In an article in the January/February 2009 Foreign Service Journal entitled “A
Confrontation in Moscow,” veteran Russia-hand and career Foreign Service Officer Kempton Jenkins recounted a meeting on January 13, 1961 between Soviet
Foreign Minister Andrey Gromyko and US Ambassador Llywellyn Thompson.  The topic? The tense dispute over access to
Berlin in which Gromyko reiterated “Khrushchev’s ultimatum to the West to
accept East German sovereignty over West Berlin or find itself forcibly
expelled” or . . . worse.

Thompson, an
expert on the Soviet Union, a consummate diplomat and a chain smoker ultimately
responded just prior to walking out and leaving Gromyko sitting there: “Mr.
Foreign Minister, I deeply regret that the policy of your government has
required you to put on such a performance. 
You know as well as I that if there is to be a nuclear exchange between
our two great nations, the incineration will be of the Soviet Union which will
disappear from the face of the earth.  I
will report your remarks to my government with deep disappointment.”

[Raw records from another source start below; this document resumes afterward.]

Relaxed structures from a DFT study of these cases:
- tricarbonyl(trimethylenemethane)ruthenium adsorbed on a full inhibitor layer of (dimethylamino)trimethylsilane (bound by SiMe3(NMe2) + H* → SiC3H9* + C2H7N; 3.0 per nm²) on hydroxylated monoclinic ZrO2(-111), with 4.5 bridging OH per nm²
- the reaction Ru(tmm)(CO)3 → Ru(tmm)(CO)2* + CO (Ru(tmm)(CO)3 = tricarbonyl(trimethylenemethane)ruthenium) at a full inhibitor layer of (dimethylamino)trimethylsilane (bound by SiMe3(NMe2) + H* → SiC3H9* + C2H7N; 3.0 per nm²) on hydroxylated monoclinic ZrO2(-111), with 4.5 bridging OH per nm²
- the reaction O-H* + Ru(tmm)(CO)3 → O-Ru(CO)3(tmm·H)* (Ru(tmm)(CO)3 = tricarbonyl(trimethylenemethane)ruthenium) at a full inhibitor layer of (dimethylamino)trimethylsilane (bound by SiMe3(NMe2) + H* → SiC3H9* + C2H7N; 3.0 per nm²) on hydroxylated monoclinic ZrO2(-111), with 4.5 bridging OH per nm²
- tricarbonyl(trimethylenemethane)ruthenium adsorbed on a full inhibitor layer of (dimethylamino)trimethylsilane (bound by SiMe3(NMe2) + H* → SiC3H9* + C2H7N; 3.0 per nm²), less one molecule per cell, on hydroxylated monoclinic ZrO2(-111), with 4.5 bridging OH per nm²
- the reaction O-H* + Ru(tmm)(CO)3 → O-Ru(CO)3(tmm·H)* (Ru(tmm)(CO)3 = tricarbonyl(trimethylenemethane)ruthenium) at a full inhibitor layer of (dimethylamino)trimethylsilane (bound by SiMe3(NMe2) + H* → SiC3H9* + C2H7N; 3.0 per nm²), less one molecule per cell, on hydroxylated monoclinic ZrO2(-111), with 4.5 bridging OH per nm²
- the reaction Ru(tmm)(CO)3 → Ru(tmm)(CO)2* + CO (Ru(tmm)(CO)3 = tricarbonyl(trimethylenemethane)ruthenium) at a full inhibitor layer of (dimethylamino)trimethylsilane (bound by SiMe3(NMe2) + H* → SiC3H9* + C2H7N; 3.0 per nm²), less one molecule per cell, on hydroxylated monoclinic ZrO2(-111), with 4.5 bridging OH per nm²

They can include metastable forms and reference structures, such as a clean host or a free molecule. Learned potentials proposed many of the starting structures, and made any amorphous part.

A slab (C16H42O81RuSi3Zr36), relaxed in r2SCAN+rVV10 with the first 45 atoms held:
179
Lattice="11.9703 0 0 -4.9808 11.1149 0 0 0 32.5" pbc="T T F"
H 0.136 2.003 6.001
H 6.455 5.707 6.001
H 0.808 9.414 6
H 7.439 2.711 6.131
H 1.79 6.416 6.131
H -3.862 10.115 6.135
O -0.314 2.757 6.399
O 6.005 6.461 6.4
O 0.357 10.167 6.4
O 7.946 3.331 6.665
O 2.297 7.037 6.664
O -3.355 10.739 6.665
O 10.665 0.424 7.316
O 5.014 4.129 7.315
O -0.636 7.834 7.316
O 4.149 0.677 7.63
O 8.146 0.699 7.563
Zr 9.684 2.355 7.648
O -1.501 4.382 7.631
O 2.496 4.404 7.561
Zr 4.033 6.059 7.648
O -3.155 8.109 7.562
O 4.819 8.087 7.63
Zr -1.617 9.764 7.648
Zr 3.741 2.632 8.046
Zr -1.91 6.337 8.046
Zr 4.411 10.042 8.046
Zr 6.226 0.108 8.101
Zr 0.575 3.813 8.1
Zr 6.894 7.518 8.101
O 1.751 2.014 8.175
O 8.07 5.719 8.178
O 2.42 9.424 8.178
Zr 0.501 0.4 8.405
Zr 6.821 4.106 8.405
Zr 1.17 7.811 8.405
O 5.89 2.14 8.743
O 0.24 5.845 8.743
O 6.559 9.55 8.743
O -0.659 2.231 9.026
O 5.661 5.936 9.027
O 0.01 9.641 9.027
O 8.57 3.07 9.241
O 2.919 6.775 9.241
O -2.731 10.48 9.241
O 3.79 3.02 9.981
O -1.85 6.7 9.986
O 4.471 10.429 9.996
O 6.676 0.181 10.323
O 1.025 3.888 10.301
O 7.351 7.596 10.309
O 0.254 0.311 10.543
O 6.559 4.02 10.532
O 0.913 7.732 10.55
Zr 6.2 9.446 10.846
Zr 5.557 2.038 10.858
Zr -0.086 5.729 10.856
O 4.915 7.881 11.041
O 4.251 0.466 11.066
Zr -0.265 2.327 11.127
O -1.405 4.165 11.062
Zr 6.051 6.029 11.131
Zr 0.405 9.744 11.207
Zr 8.612 3.523 11.277
Zr 2.956 7.257 11.268
Zr -2.656 10.965 11.259
O 9.756 1.725 11.417
O 4.103 5.456 11.423
O -1.577 9.133 11.421
Zr 8.421 0.174 11.604
Zr 2.78 3.888 11.583
Zr -2.863 7.534 11.556
O 1.806 1.871 11.875
O 8.105 5.534 11.888
O 2.499 9.284 11.879
O 7.297 1.987 12.067
O 1.645 5.701 12.062
O -4.007 9.39 12.095
O 4.545 2.971 12.424
O -1.103 6.62 12.455
O 5.257 10.35 12.479
O -0.202 2.797 13.146
O 6.151 6.574 13.144
O 0.45 10.108 13.209
O 8.932 3.602 13.498
O 3.273 7.338 13.467
O -2.36 11.044 13.477
O -3.211 7.412 13.641
O 8.135 0.078 13.712
O 2.451 3.808 13.69
Zr 1.547 1.761 14.011
Zr 7.851 5.444 14.05
Zr 2.18 9.175 14.028
Zr -3.588 9.437 14.166
O 6.568 3.884 14.337
O 0.879 7.59 14.347
O 0.281 0.179 14.435
Zr 4.552 3.326 14.39
Zr 2.07 5.791 14.412
Zr -1.112 6.997 14.418
Zr 5.243 10.72 14.437
Zr 7.667 2.033 14.471
O 5.69 1.493 14.589
Zr -1.247 3.557 14.659
O 0.087 5.174 14.679
Zr 5.078 7.275 14.655
O 6.498 8.918 14.773
O 4.19 5.364 14.86
Zr -0.637 11.023 14.941
O 9.841 1.622 14.953
O -1.727 8.954 14.981
O 3.253 1.827 15.078
O -2.363 5.421 15.146
O 4.019 9.124 15.09
O 0.486 2.652 15.718
O 6.751 6.297 15.726
O 1.248 10.092 15.676
H 1.031 3.326 16.142
O 2.213 6.131 16.404
O 7.676 2.205 16.488
H 1.322 9.851 16.6
H -4.107 11.099 16.746
O -1.132 10.951 16.813
O 4.718 3.229 16.92
H -0.841 6.418 17.016
H -0.161 8.076 16.962
H -2.991 9.736 17.043
H 10.453 0.367 17.2
H -1.074 2.937 17.245
H -2.936 7.693 17.207
H 5.645 8.83 17.176
H 3.883 10.67 17.208
H 9.646 4.223 17.277
Si 6.789 6.573 17.353
H 4.491 7.506 17.361
C -0.204 7.145 17.537
C -3.759 10.374 17.481
C 4.402 2.351 17.586
C 9.491 0.292 17.721
C 5.482 7.871 17.663
Si 8.665 1.984 17.764
C 10.002 3.304 17.757
Si 1.475 6.378 17.83
H 7.365 9.758 17.793
C 8.488 7.068 17.912
H 1.059 1.833 17.983
H 6.751 4.195 18.04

Why bother recounting such ancient history?  Well, because much less was known in the West about the
highly secretive Soviet Union than we know about the Russian Federation.  But what Thompson did realize rightly was that
Gromyko was punching well above his country’s weight that evening at the US Embassy – and he called him on it.

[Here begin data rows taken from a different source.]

Relaxed point defects in Cd2Ta2O7 (Fd-3m)

Each is one defect in a periodic cell, named by the atoms that it adds and removes. Nearby atoms may have rearranged, and its site needn't be the most stable one. Unless it was free, the lattice is the bulk crystal's, which may come from another functional.

One O vacancy (Cd16O55Ta16, charge +2), relaxed in r2SCAN:
87
Lattice="0 10.391 0 -10.391 0 0 0 0 10.391" pbc="T T T"
Ta -5.226 0.016 0.011
Ta -2.574 2.587 0.014
Ta -10.378 5.166 0.014
Ta -7.801 7.814 0.01
O -1.336 3.932 0.767
O -6.47 9.066 0.769
O -6.161 1.297 1.299
O -1.653 1.31 1.307
O -3.908 3.227 1.294
O -9.105 4.235 1.315
O -7.168 6.495 1.306
O -3.896 6.498 1.297
O -0.62 6.5 1.29
O -9.093 8.745 1.291
O -3.901 9.776 1.298
O -6.482 3.919 1.821
O -1.33 9.069 1.818
Ta -2.57 0.013 2.587
Ta -5.227 2.59 2.585
Ta -7.809 5.171 2.593
Cd -2.634 5.241 2.617
Ta -10.38 7.83 2.578
Cd -5.155 7.755 2.62
Cd -7.623 10.237 2.742
Cd -0.154 2.761 2.755
O -3.905 1.299 3.213
O -9.101 6.494 3.214
O -1.336 0.773 3.932
O -6.475 1.83 3.92
O -8.562 3.93 3.937
O -4.552 3.879 3.878
O -6.517 5.845 3.886
O -1.287 7.145 3.868
O -9.62 9.068 3.918
O -3.253 9.11 3.877
O -1.417 4.017 4.012
O -6.378 8.976 4.013
O -9.101 1.306 4.247
O -3.901 6.494 4.473
Ta -10.379 0.012 5.166
Ta -7.805 2.583 5.17
Cd -2.635 2.621 5.236
Ta -5.203 5.189 5.195
Cd -0.02 5.234 5.231
Cd -7.772 7.762 5.242
Ta -2.592 7.796 5.187
Cd -5.16 10.369 5.236
O -1.28 9.106 5.844
O -6.51 3.875 5.855
O -7.166 1.292 6.492
O -3.897 1.298 6.494
O -0.62 1.29 6.502
O -9.088 3.217 6.506
O -3.891 4.471 6.49
O -9.091 6.491 6.495
O -5.918 6.492 6.498
O -1.875 6.489 6.486
O -3.895 8.514 6.494
O -9.088 9.766 6.487
O -1.28 3.873 7.142
O -6.512 9.104 7.143
Cd -2.633 10.371 7.749
Ta -7.807 0.01 7.821
Ta -10.378 2.583 7.825
Cd -5.161 2.612 7.759
Cd -7.774 5.227 7.756
Ta -2.59 5.187 7.798
Cd -0.021 7.749 7.755
Ta -5.198 7.799 7.799
O -3.886 6.499 8.515
O -9.108 1.274 8.746
O -6.375 4.014 8.975
O -1.414 8.975 8.97
O -6.472 0.775 9.064
O -1.329 1.831 9.071
O -9.61 3.906 9.08
O -3.253 3.882 9.108
O -1.269 5.84 9.099
O -6.5 7.133 9.116
O -8.555 9.051 9.057
O -4.547 9.111 9.111
O -3.903 1.303 9.765
O -9.082 6.481 9.766
Cd -0.149 10.238 10.217
Cd -7.629 2.772 10.255
Cd -5.154 5.235 10.368
Cd -2.637 7.762 10.37

One O vacancy (Cd16O55Ta16, charge +1, atomic moments summing to 0.5 μB), relaxed in r2SCAN:
87
Lattice="0 10.391 0 -10.391 0 0 0 0 10.391" pbc="T T T"
Ta -5.211 0.011 0.005
Ta -2.583 2.594 0.009
Ta -10.381 5.18 0.008
Ta -7.796 7.806 0.005
O -1.316 3.917 0.74
O -6.488 9.089 0.738
O -6.041 1.308 1.288
O -1.772 1.308 1.31
O -3.902 3.267 1.298
O -9.098 4.357 1.309
O -7.129 6.503 1.311
O -3.898 6.497 1.3
O -0.662 6.502 1.287
O -9.097 8.625 1.29
O -3.903 9.734 1.299
O -6.489 3.914 1.851
O -1.32 9.082 1.853
Ta -2.587 0.009 2.594
Ta -5.214 2.595 2.588
Ta -7.804 5.186 2.597
Cd -2.621 5.222 2.613
Ta -10.387 7.815 2.586
Cd -5.174 7.77 2.616
Cd -0.082 2.687 2.679
Cd -7.702 10.313 2.67
O -3.91 1.297 3.257
O -9.101 6.496 3.258
O -1.327 0.741 3.922
O -6.495 1.86 3.897
O -8.535 3.915 3.918
O -4.526 3.887 3.887
O -6.511 5.871 3.898
O -1.298 7.116 3.876
O -9.654 9.083 3.904
O -3.281 9.1 3.888
O -1.366 3.963 3.96
O -6.432 9.03 3.959
O -9.106 1.307 4.366
O -3.903 6.493 4.48
Ta -10.387 0.006 5.181
Ta -7.801 2.59 5.18
Cd -2.622 2.615 5.221
Ta -5.201 5.189 5.198
Cd -0.015 5.219 5.215
Cd -7.778 7.775 5.225
Ta -2.594 7.795 5.188
Cd -5.174 10.374 5.217
O -6.502 3.881 5.88
O -1.289 9.094 5.871
O -7.129 1.288 6.485
O -3.897 1.295 6.495
O -0.662 1.288 6.506
O -9.089 3.256 6.503
O -3.891 4.473 6.49
O -9.092 6.491 6.496
O -5.912 6.488 6.503
O -1.88 6.485 6.484
O -3.895 8.505 6.495
O -9.088 9.723 6.486
O -1.289 3.879 7.117
O -6.503 9.092 7.115
Ta -7.8 0.004 7.806
Ta -10.381 2.588 7.813
Cd -5.172 2.61 7.772
Cd -7.776 5.215 7.771
Ta -2.592 5.19 7.796
Ta -5.195 7.796 7.799
Cd -0.017 7.766 7.769
Cd -2.617 10.373 7.766
O -3.884 6.498 8.511
O -9.097 1.283 8.63
O -6.424 3.963 9.025
O -1.361 9.028 9.026
O -6.478 0.745 9.069
O -1.308 1.858 9.09
O -9.64 3.896 9.091
O -3.277 3.89 9.101
O -1.276 5.867 9.089
O -6.491 7.109 9.111
O -8.528 9.068 9.071
O -4.518 9.103 9.102
O -3.897 1.302 9.726
O -9.08 6.484 9.726
Cd -7.702 2.691 10.316
Cd -0.075 10.311 10.298
Cd -5.169 5.219 10.374
Cd -2.622 7.774 10.376

One Ta vacancy (Cd16O56Ta15, charge -5), loosely relaxed in r2SCAN:
87
Lattice="0 10.391 0 -10.391 0 0 0 0 10.391" pbc="T T T"
Ta -2.603 2.601 0
Ta -0.001 5.195 0.001
Ta -7.788 7.787 0
Ta -5.195 10.389 0.002
Cd 0.001 10.39 0
Cd -7.756 2.634 0.055
O -1.288 3.882 0.729
O -6.508 9.102 0.729
O -3.953 3.258 1.213
O -7.132 6.438 1.214
O -3.914 6.475 1.237
O -9.085 1.304 1.308
O -5.883 1.291 1.309
O -1.864 1.308 1.303
O -9.099 4.508 1.308
O -0.727 6.523 1.274
O -9.082 8.525 1.303
O -3.867 9.663 1.276
O -6.496 3.894 1.909
O -1.297 9.093 1.863
Ta -2.596 0.002 2.6
Cd -7.752 0.058 2.635
Cd -10.334 2.637 2.633
Ta -10.388 7.792 2.6
Ta -5.149 2.679 2.679
Ta -7.712 5.24 2.677
Cd -2.726 5.196 2.726
Cd -5.197 7.662 2.724
O -3.941 1.219 3.254
O -9.172 6.446 3.254
O -4.221 3.802 3.793
O -6.591 6.168 3.793
O -1.273 0.732 3.873
O -6.476 1.916 3.917
O -8.475 3.912 3.916
O -1.237 3.913 3.914
O -1.213 7.135 3.943
O -9.659 9.115 3.873
O -6.476 9.153 3.913
O -3.254 9.181 3.946
O -3.793 6.6 4.209
O -9.086 1.301 4.514
Ta -2.675 7.715 5.147
Ta -10.388 0.001 5.196
Ta -7.71 2.68 5.246
Cd -2.733 2.727 5.19
Cd -0.001 5.193 5.198
Cd -7.663 7.658 5.19
Cd -5.194 10.388 5.198
O -1.297 9.09 5.88
O -6.593 3.8 6.177
O -7.132 1.221 6.455
O -3.913 1.235 6.478
O -0.728 1.277 6.518
O -9.172 3.257 6.452
O -9.154 6.477 6.477
O -1.916 6.479 6.477
O -3.909 8.475 6.479
O -9.111 9.662 6.519
O -3.793 4.215 6.592
O -6.173 6.6 6.59
O -1.209 3.951 7.138
O -6.438 9.183 7.14
Cd -5.194 2.727 7.662
Ta -2.678 5.147 7.711
Cd -7.661 5.199 7.664
Ta -5.242 7.713 7.712
Ta -7.791 -0.001 7.793
Ta 0 2.598 7.793
Cd -0.055 7.755 7.757
Cd -2.636 10.334 7.759
O -9.091 1.3 8.533
O -3.902 6.488 8.475
O -6.523 0.728 9.124
O -1.309 1.867 9.087
O -9.664 3.867 9.123
O -1.299 5.885 9.088
O -8.524 9.083 9.088
O -4.505 9.091 9.091
O -1.304 9.086 9.083
O -6.476 3.914 9.15
O -3.26 3.948 9.174
O -6.443 7.13 9.172
O -3.88 1.281 9.663
O -9.108 6.51 9.662
Cd -2.635 7.756 10.333
Cd -5.193 5.193 10.389

One Ta vacancy (Cd16O56Ta15, charge -4, atomic moments summing to 0.9 μB), loosely relaxed in r2SCAN:
87
Lattice="0 10.391 0 -10.391 0 0 0 0 10.391" pbc="T T T"
Ta -2.599 2.597 0
Ta -0.002 5.196 0.001
Ta -7.793 7.791 -0.001
Cd -10.389 10.389 0.002
Ta -5.195 10.388 0.002
Cd -7.76 2.631 0.054
O -1.294 3.887 0.728
O -6.502 9.095 0.729
O -3.947 3.261 1.222
O -7.13 6.443 1.222
O -3.911 6.479 1.232
O -9.083 1.308 1.311
O -5.881 1.292 1.314
O -1.861 1.309 1.302
O -9.098 4.508 1.312
O -0.727 6.524 1.273
O -9.082 8.528 1.301
O -3.867 9.663 1.276
O -6.486 3.903 1.924
O -1.292 9.098 1.856
Ta -2.591 0.001 2.595
Cd -7.757 0.06 2.634
Cd -10.332 2.633 2.633
Ta -10.388 7.799 2.595
Ta -5.146 2.671 2.674
Ta -7.72 5.241 2.673
Cd -2.711 5.197 2.71
Cd -5.197 7.678 2.708
O -3.934 1.224 3.256
O -9.169 6.453 3.255
O -4.205 3.8 3.8
O -6.592 6.183 3.801
O -1.275 0.731 3.876
O -6.465 1.926 3.93
O -8.466 3.922 3.928
O -1.232 3.91 3.911
O -1.224 7.133 3.93
O -9.659 9.112 3.876
O -6.48 9.159 3.91
O -3.257 9.17 3.934
O -3.801 6.593 4.201
O -9.082 1.304 4.516
Ta -2.671 7.719 5.142
Ta -10.388 0.001 5.195
Cd -2.708 2.703 5.19
Cd -0.001 5.193 5.198
Cd -7.687 7.682 5.189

Timing Is A Lot but Not Everything

Gromyko’s empty threats came shortly before John F. Kennedy
was sworn in as the new and untried American president.  Was Gromyko’s bullying that night designed to be a foretaste of things to come based upon a misreading of
the character and resolve of the new US president?

The world has changed tremendously since that frigid January
night in Moscow so long ago and the threats of nuclear holocaust and echoes of Nikita
Khrushchev’s “we will bury you” bluster are deep in the dust bins of history.  The Russian Federation is a far cry from that
once secretive failing third world state bristling with nuclear weapons. But old habits, pride and national negotiating
styles do not disappear overnight.  The
Russian Federation is, after all, the Soviet Union’s successor state and many
of its habits have simply transferred to the current generation of leaders.    

The question remains:  to what extent is Putin’s Russia punching
above its weight in the international arena and how can the US and others best
deal with this echo chamber from the past?